Getting by here demands a rugged resilience from Kibera's inhabitants -- a willingness to help their neighbors, and group together in times of need. But the everyday challenges of life here haven't been a barrier to local people expressing themselves. The slum is also home to the Kibera Film School, which gives local creative talent the opportunity to tell stories about their world to a broader audience.
To understand their stories, you first have to understand the conditions they live in. Ronald Omondi, a Kibera resident and film-maker who captures the street life of these poor neighborhoods in his movies, has offered me a tour of the settlement to give an insight into some of the challenges faced here.
Kibera began more than a century ago as an informal settlement in the forests outside Nairobi, where the British colonial authorities gave allocations of land to Sudanese Nubian soldiers returning from service with the King's African Rifles. From these small, forested plots, a vast settlement has sprung in an haphazard, unplanned way, leaving residents without access to fresh running water in their homes.

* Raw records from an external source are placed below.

Ti 1.724 7.724 10.839
Ti 6.858 8.326 10.84
Ti -1.023 8.914 10.843
Ti 4.118 9.51 10.833
Ti -3.771 10.103 10.832
Ti 1.381 10.699 10.832
Ti 6.515 11.28 10.839
N 1.716 0.198 12.071
N 6.859 0.791 12.066
N 12.011 1.393 12.069
N 4.116 1.98 12.073
N 9.268 2.581 12.072
N 1.375 3.168 12.076
N 6.519 3.762 12.076
N -1.373 4.358 12.08
N 3.776 4.951 12.076
N 8.922 5.547 12.079
N 1.03 6.141 12.077
N 6.185 6.725 12.069
N -1.716 7.326 12.078
N 3.436 7.918 12.069
N -4.46 8.513 12.075
N 0.673 9.108 12.058
N 5.829 9.706 12.073
N -2.063 10.3 12.074
N 3.093 10.892 12.065
Ti 5.19 8.074 13.235
Ti 2.354 9.294 13.195
Ti 4.828 11.145 13.247
Ti 3.436 0.388 13.314
Ti 8.582 0.999 13.266
Ti 0.697 1.582 13.317
Ti 5.838 2.179 13.312
Ti 10.975 2.769 13.329
Ti 3.086 3.365 13.314
Ti 8.235 3.953 13.313
Ti 0.346 4.548 13.31
Ti 5.488 5.144 13.325
Ti -2.397 5.739 13.318
Ti 2.746 6.338 13.319
Ti 7.903 6.933 13.336
Ti 0.002 7.517 13.322
Ti -2.737 8.716 13.312
Ti -5.489 9.898 13.299
Ti -0.354 10.502 13.298
O 5.149 0.594 14.268
O 10.287 1.173 14.284
O 2.401 1.78 14.267
O 7.548 2.368 14.268
O -0.346 2.961 14.269
O 4.804 3.562 14.265
O 9.949 4.156 14.271
O 2.062 4.758 14.265
O 7.203 5.351 14.267
O -0.684 5.944 14.27
O 4.46 6.541 14.266
O -3.431 7.13 14.27
O 1.723 7.74 14.279
O 6.86 8.321 14.271
O -1.017 8.915 14.271
O -3.779 10.101 14.264
O 1.372 10.696 14.278
O 6.516 11.289 14.254
O 4.1 9.516 14.513
H 2.012 10.42 15.711
Si 4.031 9.215 16.157
H -5.188 10.502 16.312
H 3.68 7.808 16.407
H 12.059 0.329 16.469
H 7.392 1.11 16.587
N 2.477 10.162 16.637
H 9.897 0.759 16.684
H 1.367 8.379 16.654
H 1.269 0.787 17.115
N 5.364 9.63 17.112
C -5.571 11.03 17.194
C 9.218 0.189 17.334
C 1.46 9.262 17.303
H 0.494 9.786 17.267
C 5.945 10.982 17.267
C 7.932 0.976 17.535
H 5.607 7.586 17.523
H 7.107 8.498 17.483
C 6.061 8.543 17.825
H 8.19 1.978 17.906
H -5.098 10.601 18.09
H 12.135 0.128 18.229
H 7.259 0.511 18.267
H 3.218 11.283 18.282
C 1.83 8.87 18.721
H 2.791 8.338 18.758
H 1.06 8.192 19.114
C 6.002 8.684 19.344
H 1.887 9.737 19.394
H 4.962 8.671 19.705
H 6.466 9.62 19.685
H 6.54 7.851 19.822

"The pipes that supply clean water to the slums are broken," says Omondi. Instead, the locals have rigged pipes to the city water supply. They collect water rations in containers wherever they can find it: From overflowing dams during the rainy season, as well as burst pipes.
"When pipes burst like this, some get (it) free and some are paying for it," says Omondi.

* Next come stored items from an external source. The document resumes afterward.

Si 1.54 2.678 27.425
Si 4.575 2.651 27.437
Si -6.179 5.282 27.426
Si 6.222 5.321 27.403
Si -3.087 5.327 27.544
Si 0.047 5.361 27.463
Si -1.564 7.991 27.469
O -1.524 2.569 29.018
O 1.524 2.864 29.044
O 3.209 5.363 28.956
O 1.491 7.91 29.006
O 0.012 10.55 29.01
O -4.283 2.571 29.093
O -6.385 5.119 29.057
N 6.386 5.329 29.106
O 0.269 5.545 29.132
O -1.677 8.032 29.122
N 4.47 2.711 29.155
N -3.164 5.254 29.259
Al 1.409 9.573 29.689
Al -1.34 0.968 29.94
Al 6.033 3.549 29.974
Al 1.888 6.123 29.956
Al 4.949 6.345 30.121
Al -2.89 3.531 30.213
Al 3.402 3.91 30.2
Al -4.472 6.436 30.197
Al 0.545 3.308 30.481
Tb -1.517 6.141 30.84
O 3.153 7.101 30.846
O -1.067 3.894 31.131
N 1.858 4.52 31.126
N 4.854 4.672 31.093
O -3.204 7.426 31.113
N 0.137 1.585 31.211
N -2.778 1.679 31.26
N 1.178 9.372 31.518
N -5.772 6.289 31.597
O -3.391 4.51 31.665
Al -7.632 5.955 31.898
Al -1.29 2.346 32.228
Al 2.503 8.076 32.158
Al 5.91 5.468 32.333
Al -4.673 5.027 32.646
Al -0.381 8.998 32.632
O 7.492 4.771 32.754
Al 2.074 4.798 32.976
N -0.944 7.247 33.06
Al -5.669 7.277 33.238
N -5.684 3.686 33.44
N 2.232 6.65 33.445
O 3.417 3.667 33.633
O -4.177 6.39 33.741
O 0.672 4.082 33.775
N -7.307 6.372 33.785
O 5.094 5.881 33.926
N -1.141 2.084 34.032
Al -2.581 7.177 34.168
Al 0.583 7.184 34.217
Al 3.901 7.277 34.209
O 0.604 9.094 34.164
Al 0.694 2.357 34.265
Al -7.058 4.612 34.48
O -3.249 8.736 34.776
Al 4.495 4.386 35.023
Tb 7.458 5.335 35.099
Tb -1.271 3.964 35.394
O -1.982 6.043 35.416
O 0.814 6.849 35.901
O 4.309 7.482 35.901
O 0.745 2.837 36.026
O -6.834 4.321 36.204
O 3.163 4.544 36.187
O 5.741 5.272 36.639
O -1.235 9.161 36.711
O -1.909 1.995 36.788
O -6.004 7.058 36.86
Al 2.307 3.248 36.957
Al 5.556 7.022 37.106
Tb 2.425 7.424 37.182
Al -7 5.649 37.332
Tb -0.901 6.603 37.296
O 0.427 0.618 37.465
Al -0.207 2.372 37.517
Al 6.392 3.974 37.777
N -1.011 4.232 37.862
Al -0.231 9.747 38.045
N -2.456 7.494 38.5
O 0.945 8.528 38.519
N 1.331 2.953 38.628
O 4.796 3.863 38.693
Tb -4.58 6.942 38.667
N 4.771 7.826 38.652
O 1.197 6.062 38.81
Al 0.396 4.496 39.078
O 7.577 4.645 39.103
N -6.455 5.472 39.061
Tb -2.424 3.644 39.744
Al -5.539 4.051 39.73
Al 1.962 1.67 39.91
Al -1.871 8.421 39.999
Al 1.241 7.406 40.11
O -4.052 5.039 40.296
Al 4.453 6.937 40.289
Al 4.547 3.854 40.444
O -0.477 4.458 40.679
O -0.405 7.804 40.685
N 3.357 2.511 40.786
N 2.996 8.034 40.811
O 3.983 5.398 40.973
O -3.216 1.999 41.137
O 0.896 1.367 41.236
N -3.171 8.404 41.266
O 1.35 6.256 41.594
Tb 1.759 4.13 42.047
Tb -4.661 6.405 42.133
Tb -0.9 6.29 42.214
Al 2.68 7.112 42.534
Al 1.232 0.941 42.848
Al 6.238 3.631 42.938
Al 6.128 7.07 42.852
O -6.357 5.588 43.484
O -2.963 5.551 43.468
O 4.559 7.675 43.53
O -1.768 2.56 43.6
O 1.503 2.561 43.645
O 0.134 5.091 43.64
O 6.176 5.338 43.578
O 2.945 5.466 43.56
O 1.677 8.032 43.627
O -1.609 8.081 43.643
O 0.012 0.047 43.654
O 4.788 2.802 43.66
Si -3.044 5.364 45.115
Si -1.564 2.665 45.213
Si -6.197 5.357 45.164
Si 3.046 5.36 45.208
Si 1.547 8.012 45.229
Si 4.571 7.957 45.196

A periodic stack with two interfaces, and hydrogen caps where the channel is cut (Al40C120H24N22O54Si120Tb10), relaxed in r2SCAN:
390
Lattice="9.2284 5.328 0 -9.2284 5.328 0 0 0 45.0078" pbc="T T T"
Si 1.544 2.689 -0.002
Si -3.003 5.345 0.028
Si 3.104 5.328 0.009
Si -6.173 5.406 0.046
Si -1.485 7.998 0.04
Si -0.004 5.327 0.191
C -3.086 1.788 0.468
C 0.009 1.778 0.571
C 3.077 1.824 0.638
C 4.62 4.417 0.624
C -4.61 4.497 0.593
C -3.033 7.12 0.622
C 3.108 7.121 0.608
C 1.552 9.74 0.575
C -1.506 9.777 0.635
C -1.524 4.408 0.698
C 1.562 4.441 0.652
C 0.026 7.111 0.688
Si -3.08 1.781 2.45
Si -0.003 1.777 2.488
Si 3.076 1.79 2.52
Si -4.614 4.447 2.498
Si -1.539 4.425 2.541
Si 1.548 4.432 2.532
Si 4.615 4.433 2.505
Si -3.068 7.109 2.51
Si 0.006 7.11 2.549
Si 3.086 7.111 2.501
Si -1.532 9.769 2.514
Si 1.539 9.755 2.497
C -1.538 0.888 3.142
C 1.538 0.888 3.142
C -6.152 3.552 3.142
C -3.076 3.552 3.142
C 0 3.552 3.142
C 3.076 3.552 3.142
C 6.152 3.552 3.142
C -4.614 6.216 3.142
C -1.538 6.216 3.142
C 1.538 6.216 3.142
C 4.614 6.216 3.142
C 0 8.88 3.142
Si -1.538 0.888 5.036
Si 1.538 0.888 5.036
Si -6.152 3.552 5.036
Si -3.076 3.552 5.036
Si 0 3.552 5.036
Si 3.076 3.552 5.036
Si 6.152 3.552 5.036
Si -4.614 6.216 5.036
Si -1.538 6.216 5.036
Si 1.538 6.216 5.036
Si 4.614 6.216 5.036
Si 0 8.88 5.036
C -3.076 1.776 5.666
C 0 1.776 5.666
C 3.076 1.776 5.666
C -7.69 4.44 5.666
C -4.614 4.44 5.666
C -1.538 4.44 5.666
C 1.538 4.44 5.666
C 4.614 4.44 5.666
C 7.69 4.44 5.666
C -3.076 7.104 5.666
C 0 7.104 5.666
C 3.076 7.104 5.666
Si -3.076 1.776 7.554
Si 0 1.776 7.554
Si 3.076 1.776 7.554
Si -7.69 4.44 7.554
Si -4.614 4.44 7.554
Si -1.538 4.44 7.554
Si 1.538 4.44 7.554
Si 4.614 4.44 7.554
Si 7.69 4.44 7.554
Si -3.076 7.104 7.554
Si 0 7.104 7.554
Si 3.076 7.104 7.554
C 0 0 8.178
C -4.614 2.664 8.178
C -1.538 2.664 8.178
C 1.538 2.664 8.178
C 4.614 2.664 8.178
C -6.152 5.328 8.178
C -3.076 5.328 8.178
C 0 5.328 8.178
C 3.076 5.328 8.178
C 6.152 5.328 8.178
C -1.538 7.992 8.178
C 1.538 7.992 8.178
Si 0 0 10.071
Si -4.614 2.664 10.071
Si -1.538 2.664 10.071
Si 1.538 2.664 10.071
Si 4.614 2.664 10.071
Si -6.152 5.328 10.071
Si -3.076 5.328 10.071
Si 0 5.328 10.071
Si 3.076 5.328 10.071
Si 6.152 5.328 10.071
Si -1.538 7.992 10.071
Si 1.538 7.992 10.071
C -3.076 1.776 10.702
C 0 1.776 10.702
C 3.076 1.776 10.702
C -7.69 4.44 10.702
C -4.614 4.44 10.702
C -1.538 4.44 10.702
C 1.538 4.44 10.702
C 4.614 4.44 10.702
C 7.69 4.44 10.702
C -3.076 7.104 10.702
C 0 7.104 10.702
C 3.076 7.104 10.702
H -3.076 1.776 11.772
H 0 1.776 11.772
H 3.076 1.776 11.772
H -7.69 4.44 11.772
H -4.614 4.44 11.772
H -1.538 4.44 11.772
H 1.538 4.44 11.772
H 4.614 4.44 11.772
H 7.69 4.44 11.772
H -3.076 7.104 11.772
H 0 7.104 11.772
H 3.076 7.104 11.772
H -3.076 1.776 15.632
H 0 1.776 15.632
H 3.076 1.776 15.632
H -7.69 4.44 15.632
H -4.614 4.44 15.632
H -1.538 4.44 15.632
H 1.538 4.44 15.632
H 4.614 4.44 15.632
H 7.69 4.44 15.632
H -3.076 7.104 15.632
H 0 7.104 15.632
H 3.076 7.104 15.632
C -3.076 1.776 16.702
C 0 1.776 16.702
C 3.076 1.776 16.702
C -7.69 4.44 16.702
C -4.614 4.44 16.702
C -1.538 4.44 16.702
C 1.538 4.44 16.702
C 4.614 4.44 16.702
C 7.69 4.44 16.702
C -3.076 7.104 16.702
C 0 7.104 16.702
C 3.076 7.104 16.702
Si 0 0 17.333
Si -4.614 2.664 17.333
Si -1.538 2.664 17.333
Si 1.538 2.664 17.333
Si 4.614 2.664 17.333
Si -6.152 5.328 17.333
Si -3.076 5.328 17.333
Si 0 5.328 17.333
Si 3.076 5.328 17.333
Si 6.152 5.328 17.333
Si -1.538 7.992 17.333
Si 1.538 7.992 17.333
C 0 0 19.227
C -4.614 2.664 19.227
C -1.538 2.664 19.227
C 1.538 2.664 19.227
C 4.614 2.664 19.227
C -6.152 5.328 19.227
C -3.076 5.328 19.227
C 0 5.328 19.227
C 3.076 5.328 19.227
C 6.152 5.328 19.227
C -1.538 7.992 19.227
C 1.538 7.992 19.227
Si -3.076 1.776 19.85
Si 0 1.776 19.85
Si 3.076 1.776 19.85
Si -7.69 4.44 19.85
Si -4.614 4.44 19.85
Si -1.538 4.44 19.85
Si 1.538 4.44 19.85
Si 4.614 4.44 19.85
Si 7.69 4.44 19.85
Si -3.076 7.104 19.85
Si 0 7.104 19.85
Si 3.076 7.104 19.85
C -3.076 1.776 21.738
C 0 1.776 21.738
C 3.076 1.776 21.738
C -7.69 4.44 21.738
C -4.614 4.44 21.738
C -1.538 4.44 21.738
C 1.538 4.44 21.738
C 4.614 4.44 21.738
C 7.69 4.44 21.738
C -3.076 7.104 21.738
C 0 7.104 21.738
C 3.076 7.104 21.738
Si -1.538 0.888 22.369
Si 1.538 0.888 22.369
Si -6.152 3.552 22.369
Si -3.076 3.552 22.369
Si 0 3.552 22.369
Si 3.076 3.552 22.369
Si 6.152 3.552 22.369
Si -4.614 6.216 22.369
Si -1.538 6.216 22.369
Si 1.538 6.216 22.369
Si 4.614 6.216 22.369
Si 0 8.88 22.369
C -1.538 0.888 24.262
C 1.538 0.888 24.262
C -6.152 3.552 24.262
C -3.076 3.552 24.262
C 0 3.552 24.262
C 3.076 3.552 24.262
C 6.152 3.552 24.262
C -4.614 6.216 24.262
C -1.538 6.216 24.262
C 1.538 6.216 24.262
C 4.614 6.216 24.262
C 0 8.88 24.262
Si -0.004 1.773 24.905
Si -7.702 4.447 24.902
Si -4.609 4.432 24.879
Si -1.538 4.433 24.861
Si 1.54 4.432 24.892
Si 4.61 4.437 24.916
Si 7.681 4.444 24.902
Si -6.15 7.103 24.894
Si -3.074 7.105 24.893
Si -0.006 7.104 24.874
Si 3.076 7.104 24.893
Si 6.143 7.097 24.905
C -0.029 1.772 26.802
C -4.599 4.416 26.773
C -1.546 4.414 26.75
C 1.516 4.411 26.773
C 4.581 4.431 26.819
C 7.658 4.452 26.791
C -6.153 7.083 26.769
C -3.069 7.097 26.773
C -0.023 7.099 26.755
C 3.055 7.11 26.774
C 6.115 7.094 26.835
C 1.5 9.785 26.832
Si -6.146 5.312 27.338
Si -0.018 5.309 27.297
Si -1.565 2.658 27.383
Si -3.044 5.319 27.352
Si -1.541 8.009 27.419
Si 1.504 7.993 27.367
Si 4.569 7.982 27.438
Si 1.541 2.624 27.46
Si 3.02 5.312 27.451
Si 6.103 5.308 27.471
Si 9.167 5.346 27.471
Si -4.629 7.973 27.451
O 1.605 2.485 29.037
O -5.881 5.192 28.978
O -2.949 5.254 29.035
O -0.089 5.339 28.979
O 1.396 7.919 29.001
O -1.648 2.706 29.08
N 2.898 5.442 29.141
O 8.957 5.413 29.129
N -4.487 7.869 29.15
O -1.543 8.169 29.058
O 4.467 7.928 29.186
N 6.06 5.344 29.279
Al -4.433 6.172 29.723
Al 1.352 6.23 29.719
Al -1.603 1.004 29.919
Al -3.052 8.756 29.874
Al -1.279 4.405 29.996
Al 4.381 6.076 29.954
Al -5.464 3.935 30.241
Tb 0.226 8.915 30.92
O -0.094 3.445 31.018
Tb 1.838 2.426 31.173
N -4.815 5.353 31.277
N 0.934 6.703 31.373
O -2.77 8.23 31.48
O 2.596 8.808 31.461
O -1.864 4.871 31.635
N -1.683 1.081 31.75
N 4.165 6.254 31.782
N -8.052 5.737 32.026
Al -1.439 3.035 32.248
Al 2.517 7.195 32.222
Al -6.328 5.191 32.522
Al 5.845 6.57 32.491
Tb -3.235 6.427 32.59
O 2.376 3.981 32.86
O -3.079 2.905 32.973
Tb 0.406 5.25 32.984
Al -0.353 0.293 33.076
O -0.477 9.122 33.076
O -0.254 3.105 33.535
N -5.701 6.847 33.501
Al 3.6 5.269 33.575
N 2.223 6.512 33.893
O -5.788 4.173 33.991
O 5.422 5.898 34.099
Al 2.684 2.921 34.332
O -1.062 6.46 34.332
O -3.479 5.28 34.59
Al -0.687 8.22 34.575
Al -5.226 5.672 34.742
N -0.937 0.707 34.906
Tb -4.088 3.038 34.907
O 3.755 4.169 34.995
Al -0.363 2.448 35.163
Al 6.674 5.194 35.2
O -2.191 8.775 35.326
Al -2.003 5.485 35.602
Al 1.776 7.022 35.622
O 0.627 8.413 35.758
N 1.478 2.715 35.855
N -1.164 3.899 36.106
O 3.494 7.386 36.149
O -5.722 5.797 36.404
Al 0.552 4.15 36.809
O 5.946 5.041 36.802
O -2.762 6.636 36.762
N 1.408 5.739 36.938
O -3.828 4.123 36.973
Tb 3.742 5.182 37.012
Al -3.005 8.469 37.023
Al 2.596 1.862 37.122
Al -4.219 5.969 37.532
Tb -0.209 10.116 37.519
N 4.343 2.604 37.817
Tb -5.913 3.537 37.751
O -1.758 8.759 38.323
N 1.623 1.013 38.442
O -1.134 1.397 38.522
Tb -2.451 3.206 38.512
O 0.248 3.757 38.597
O 4.646 7.383 38.71
O 1.26 8.634 38.676
O -4.988 5.215 38.94
Al 0.351 2.087 39.194
Tb 0.439 5.945 39.205
O 3.49 4.839 39.274
O -1.665 6.168 39.365
Al 4.122 3.187 39.643
Al -6.372 5.912 39.768
Al 3.942 6.398 39.927
Al -1.877 7.845 39.869
Al 1.37 8.666 40.433
O -2.508 3.021 40.8
O 2.587 7.281 40.781
N -3.481 8.415 40.757
N 3.185 2.048 40.859
N -0.285 8.095 41.042
O 0.263 2.103 41.066
N -7.138 4.858 41.113
O 0.422 5.223 41.318
O 7.498 5.354 41.325
O 4.707 6.021 41.422
Al -1.47 1.781 41.602
O -4.279 5.24 41.571
Al 5.826 4.715 41.737
Al -4.412 7.073 41.793
Al 1.807 1.351 42.057
Al -3.088 3.934 42.307
Al -5.719 4.473 42.256
Al -0.792 9.444 42.303
Al 0.09 6.762 42.421
Al 0.165 3.871 42.48
Al 3.356 6.85 42.464
N -1.453 2.896 43.122
N -4.832 3.002 43.105
O 1.428 2.741 43.297
O 1.564 7.623 43.29
O 0.064 10.617 43.319
O 6.238 4.924 43.411
O -2.806 5.278 43.449
O 3.108 5.409 43.403
O -6.345 5.657 43.413
O -4.534 7.826 43.362
O -1.175 8 43.398
O -0.013 5.348 43.572
Si -1.517 2.692 44.876
Si -4.644 2.754 44.887
Si -9.207 5.325 44.98
Si 6.157 5.268 44.985
Si 1.557 7.924 44.975
Si -4.577 7.971 44.965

A similar approach is taken to bring electricity into homes, with residents rigging up their own unofficial connections to city power lines to power their homes.
Because the inhabitants of Kibera are among Nairobi's poorest, the goods in its markets are sold at very low price points. Cigarettes are sold singly, and most of the clothes for sale are second-hand: A pair of used jeans can be bought for about $2.
Homes are built of a mixture of concrete, mud and wood, often by the labor of locals pitching in to help each other. There are no toilets inside.
"People come together because they like helping each other," says Omondi. "Some decide to build a house because (there's) no employment around."
Some of those underemployed residents are finding an outlet through the Kibera Film School. The school was founded by American film-maker Nathan Collett, who came to Nairobi in 2006 to research African storytelling. In collaboration with locals, he made a short film, "Kibera Kid," which went on to win a number of international awards.
He subsequently launched a non-profit to start the Kibera Film School in 2009, with the aim of providing local people a chance to tell their stories through film, and gain the skills to work in the local film and television industries.
Omondi once made a living selling CDs while he studied electrical installation at a local technical institute, before he heard about the opportunity to train at the school.
"I realized I have a lot of talent in camera work and filming, and that's when I applied," he said.
Having discovered his passion for film-making, Omondi has made a number of projects -- documentaries about schools, commercials, and a feature film on the gangster scene.
And today, he has returned to the school to teach photography. "I feel like I want to use this talent to give back to the community," he says.
Many other graduates have gone on to successful careers in the industry.
"They found the right way, and the right channel to follow," he said. "Most of them are working in big companies with(in the) film production industries."
He said the school was "transforming lives of people living in slums... How they think and want their thoughts to be seen visually."
As for him? "I think it's changing my life," he said. "I see big changes."